About this task: Copy out every line of the records where the string "such" occurs.

Dataset entries:
BEGIN
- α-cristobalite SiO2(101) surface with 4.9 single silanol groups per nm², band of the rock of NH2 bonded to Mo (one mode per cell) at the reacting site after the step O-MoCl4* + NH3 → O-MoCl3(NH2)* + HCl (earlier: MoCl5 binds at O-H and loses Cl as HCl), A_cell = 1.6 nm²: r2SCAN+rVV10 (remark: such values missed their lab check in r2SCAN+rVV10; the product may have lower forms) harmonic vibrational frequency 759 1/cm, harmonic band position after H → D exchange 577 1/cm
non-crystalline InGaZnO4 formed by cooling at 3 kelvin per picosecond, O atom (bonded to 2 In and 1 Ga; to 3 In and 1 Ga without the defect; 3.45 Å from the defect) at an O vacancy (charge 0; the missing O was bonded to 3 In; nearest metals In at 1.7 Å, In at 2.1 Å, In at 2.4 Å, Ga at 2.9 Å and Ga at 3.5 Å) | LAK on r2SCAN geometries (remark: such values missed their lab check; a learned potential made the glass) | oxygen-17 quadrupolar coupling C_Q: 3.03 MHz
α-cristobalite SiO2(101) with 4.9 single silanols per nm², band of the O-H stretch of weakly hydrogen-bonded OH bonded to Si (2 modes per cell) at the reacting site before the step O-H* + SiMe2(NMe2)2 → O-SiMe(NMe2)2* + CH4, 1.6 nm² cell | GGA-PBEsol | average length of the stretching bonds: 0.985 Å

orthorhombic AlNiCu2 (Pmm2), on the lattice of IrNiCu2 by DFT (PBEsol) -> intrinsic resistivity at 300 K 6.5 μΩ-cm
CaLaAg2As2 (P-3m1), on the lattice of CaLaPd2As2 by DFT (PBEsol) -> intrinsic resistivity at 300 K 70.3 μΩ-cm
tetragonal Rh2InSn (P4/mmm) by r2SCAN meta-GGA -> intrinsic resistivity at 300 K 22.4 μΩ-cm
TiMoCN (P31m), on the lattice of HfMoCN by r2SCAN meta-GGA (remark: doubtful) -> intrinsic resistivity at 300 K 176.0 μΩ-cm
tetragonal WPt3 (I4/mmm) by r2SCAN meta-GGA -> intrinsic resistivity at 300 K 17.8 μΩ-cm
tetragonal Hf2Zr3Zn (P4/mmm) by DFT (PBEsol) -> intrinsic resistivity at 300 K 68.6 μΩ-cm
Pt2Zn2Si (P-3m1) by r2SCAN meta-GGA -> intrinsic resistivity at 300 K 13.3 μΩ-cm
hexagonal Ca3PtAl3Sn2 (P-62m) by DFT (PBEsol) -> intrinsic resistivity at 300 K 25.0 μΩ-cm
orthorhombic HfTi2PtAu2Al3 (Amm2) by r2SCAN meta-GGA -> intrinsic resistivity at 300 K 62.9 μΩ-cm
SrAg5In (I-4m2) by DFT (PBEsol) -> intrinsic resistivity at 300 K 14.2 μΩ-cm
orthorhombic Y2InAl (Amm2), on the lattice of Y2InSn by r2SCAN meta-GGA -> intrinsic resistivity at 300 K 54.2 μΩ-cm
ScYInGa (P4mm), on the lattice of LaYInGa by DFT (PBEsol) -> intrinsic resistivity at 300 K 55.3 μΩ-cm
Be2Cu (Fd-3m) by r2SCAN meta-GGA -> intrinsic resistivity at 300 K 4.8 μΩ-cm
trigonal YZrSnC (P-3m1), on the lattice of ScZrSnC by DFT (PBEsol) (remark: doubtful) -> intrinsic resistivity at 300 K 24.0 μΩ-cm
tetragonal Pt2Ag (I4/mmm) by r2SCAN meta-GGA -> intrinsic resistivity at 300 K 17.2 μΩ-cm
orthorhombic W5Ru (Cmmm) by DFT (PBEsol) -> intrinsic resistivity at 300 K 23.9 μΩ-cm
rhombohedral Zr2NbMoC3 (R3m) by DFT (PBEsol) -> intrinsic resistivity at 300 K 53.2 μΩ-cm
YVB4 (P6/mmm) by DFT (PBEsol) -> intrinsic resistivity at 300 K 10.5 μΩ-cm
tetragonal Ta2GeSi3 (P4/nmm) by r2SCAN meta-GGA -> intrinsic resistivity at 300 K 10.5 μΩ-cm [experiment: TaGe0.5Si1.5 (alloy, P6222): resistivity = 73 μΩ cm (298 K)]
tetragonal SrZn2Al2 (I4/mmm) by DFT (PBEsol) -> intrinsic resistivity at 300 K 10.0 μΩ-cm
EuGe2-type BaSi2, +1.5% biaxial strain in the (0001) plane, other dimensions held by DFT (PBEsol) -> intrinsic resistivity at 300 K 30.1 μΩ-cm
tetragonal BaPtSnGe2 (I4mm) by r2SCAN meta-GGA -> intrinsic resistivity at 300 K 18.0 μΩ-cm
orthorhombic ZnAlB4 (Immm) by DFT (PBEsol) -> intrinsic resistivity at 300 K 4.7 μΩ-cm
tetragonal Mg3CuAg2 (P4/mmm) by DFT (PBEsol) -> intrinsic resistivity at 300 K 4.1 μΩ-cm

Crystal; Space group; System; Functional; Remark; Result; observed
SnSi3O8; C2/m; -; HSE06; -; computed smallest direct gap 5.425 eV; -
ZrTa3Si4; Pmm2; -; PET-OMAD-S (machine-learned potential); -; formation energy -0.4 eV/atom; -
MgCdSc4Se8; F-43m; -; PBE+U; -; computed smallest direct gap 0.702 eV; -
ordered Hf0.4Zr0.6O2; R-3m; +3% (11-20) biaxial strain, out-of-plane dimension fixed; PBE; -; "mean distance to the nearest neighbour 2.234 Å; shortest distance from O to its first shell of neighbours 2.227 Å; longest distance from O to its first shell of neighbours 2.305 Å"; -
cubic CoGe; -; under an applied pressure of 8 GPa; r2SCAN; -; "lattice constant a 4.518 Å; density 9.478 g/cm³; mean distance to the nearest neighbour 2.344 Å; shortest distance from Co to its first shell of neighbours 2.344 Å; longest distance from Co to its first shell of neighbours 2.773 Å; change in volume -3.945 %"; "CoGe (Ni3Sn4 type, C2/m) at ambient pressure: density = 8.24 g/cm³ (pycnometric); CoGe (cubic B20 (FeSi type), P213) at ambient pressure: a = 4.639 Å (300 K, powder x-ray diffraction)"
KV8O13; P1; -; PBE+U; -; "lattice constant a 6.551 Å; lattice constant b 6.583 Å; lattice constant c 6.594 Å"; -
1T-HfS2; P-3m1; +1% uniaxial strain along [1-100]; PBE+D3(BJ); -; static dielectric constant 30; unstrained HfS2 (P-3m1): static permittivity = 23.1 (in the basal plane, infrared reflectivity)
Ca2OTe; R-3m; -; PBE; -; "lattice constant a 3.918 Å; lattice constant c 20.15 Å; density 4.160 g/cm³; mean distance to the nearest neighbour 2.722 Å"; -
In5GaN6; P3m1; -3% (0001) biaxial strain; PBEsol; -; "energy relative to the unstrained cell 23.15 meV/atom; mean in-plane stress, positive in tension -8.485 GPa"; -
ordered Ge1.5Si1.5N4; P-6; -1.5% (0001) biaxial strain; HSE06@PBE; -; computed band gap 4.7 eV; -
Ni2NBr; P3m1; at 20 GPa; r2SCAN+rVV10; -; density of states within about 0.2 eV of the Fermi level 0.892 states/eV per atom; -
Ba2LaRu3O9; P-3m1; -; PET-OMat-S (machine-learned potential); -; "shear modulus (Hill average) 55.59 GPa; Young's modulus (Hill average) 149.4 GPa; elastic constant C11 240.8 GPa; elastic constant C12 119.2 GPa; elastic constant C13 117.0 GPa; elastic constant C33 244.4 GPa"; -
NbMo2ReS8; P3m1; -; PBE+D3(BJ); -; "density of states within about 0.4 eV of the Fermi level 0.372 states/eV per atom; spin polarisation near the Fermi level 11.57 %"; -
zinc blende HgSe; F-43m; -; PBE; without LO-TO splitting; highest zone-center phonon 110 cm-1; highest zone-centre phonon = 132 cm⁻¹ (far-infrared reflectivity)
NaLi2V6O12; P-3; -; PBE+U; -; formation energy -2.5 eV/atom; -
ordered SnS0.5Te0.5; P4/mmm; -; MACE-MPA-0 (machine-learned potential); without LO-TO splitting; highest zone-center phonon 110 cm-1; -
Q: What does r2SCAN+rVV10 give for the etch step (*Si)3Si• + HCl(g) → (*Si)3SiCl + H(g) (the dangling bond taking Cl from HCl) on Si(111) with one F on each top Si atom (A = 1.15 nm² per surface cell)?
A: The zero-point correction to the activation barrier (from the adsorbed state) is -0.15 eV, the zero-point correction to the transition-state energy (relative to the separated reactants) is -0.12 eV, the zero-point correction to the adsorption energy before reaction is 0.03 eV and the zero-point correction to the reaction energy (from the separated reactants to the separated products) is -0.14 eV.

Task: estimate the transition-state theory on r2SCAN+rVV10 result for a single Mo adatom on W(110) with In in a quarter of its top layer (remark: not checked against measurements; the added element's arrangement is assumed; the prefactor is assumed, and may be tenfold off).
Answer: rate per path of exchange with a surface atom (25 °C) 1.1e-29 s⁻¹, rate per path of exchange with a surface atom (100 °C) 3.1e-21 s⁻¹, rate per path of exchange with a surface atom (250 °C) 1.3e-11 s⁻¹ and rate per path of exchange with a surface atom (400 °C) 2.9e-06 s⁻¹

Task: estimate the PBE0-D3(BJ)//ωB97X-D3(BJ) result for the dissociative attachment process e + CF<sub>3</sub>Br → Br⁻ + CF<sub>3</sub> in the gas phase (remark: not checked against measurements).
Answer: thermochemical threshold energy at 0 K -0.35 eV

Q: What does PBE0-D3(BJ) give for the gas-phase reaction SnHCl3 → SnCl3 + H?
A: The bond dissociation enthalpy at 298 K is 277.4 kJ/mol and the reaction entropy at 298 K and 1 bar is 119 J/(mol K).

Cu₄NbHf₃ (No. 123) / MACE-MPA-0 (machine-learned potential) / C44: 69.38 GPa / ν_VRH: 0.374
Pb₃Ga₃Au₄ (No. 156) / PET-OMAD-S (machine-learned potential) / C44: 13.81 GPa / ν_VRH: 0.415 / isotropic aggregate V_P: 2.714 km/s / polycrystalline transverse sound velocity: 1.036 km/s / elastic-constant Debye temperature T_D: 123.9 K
END
Exercise answer:
- α-cristobalite SiO2(101) surface with 4.9 single silanol groups per nm², band of the rock of NH2 bonded to Mo (one mode per cell) at the reacting site after the step O-MoCl4* + NH3 → O-MoCl3(NH2)* + HCl (earlier: MoCl5 binds at O-H and loses Cl as HCl), A_cell = 1.6 nm²: r2SCAN+rVV10 (remark: such values missed their lab check in r2SCAN+rVV10; the product may have lower forms) harmonic vibrational frequency 759 1/cm, harmonic band position after H → D exchange 577 1/cm
non-crystalline InGaZnO4 formed by cooling at 3 kelvin per picosecond, O atom (bonded to 2 In and 1 Ga; to 3 In and 1 Ga without the defect; 3.45 Å from the defect) at an O vacancy (charge 0; the missing O was bonded to 3 In; nearest metals In at 1.7 Å, In at 2.1 Å, In at 2.4 Å, Ga at 2.9 Å and Ga at 3.5 Å) | LAK on r2SCAN geometries (remark: such values missed their lab check; a learned potential made the glass) | oxygen-17 quadrupolar coupling C_Q: 3.03 MHz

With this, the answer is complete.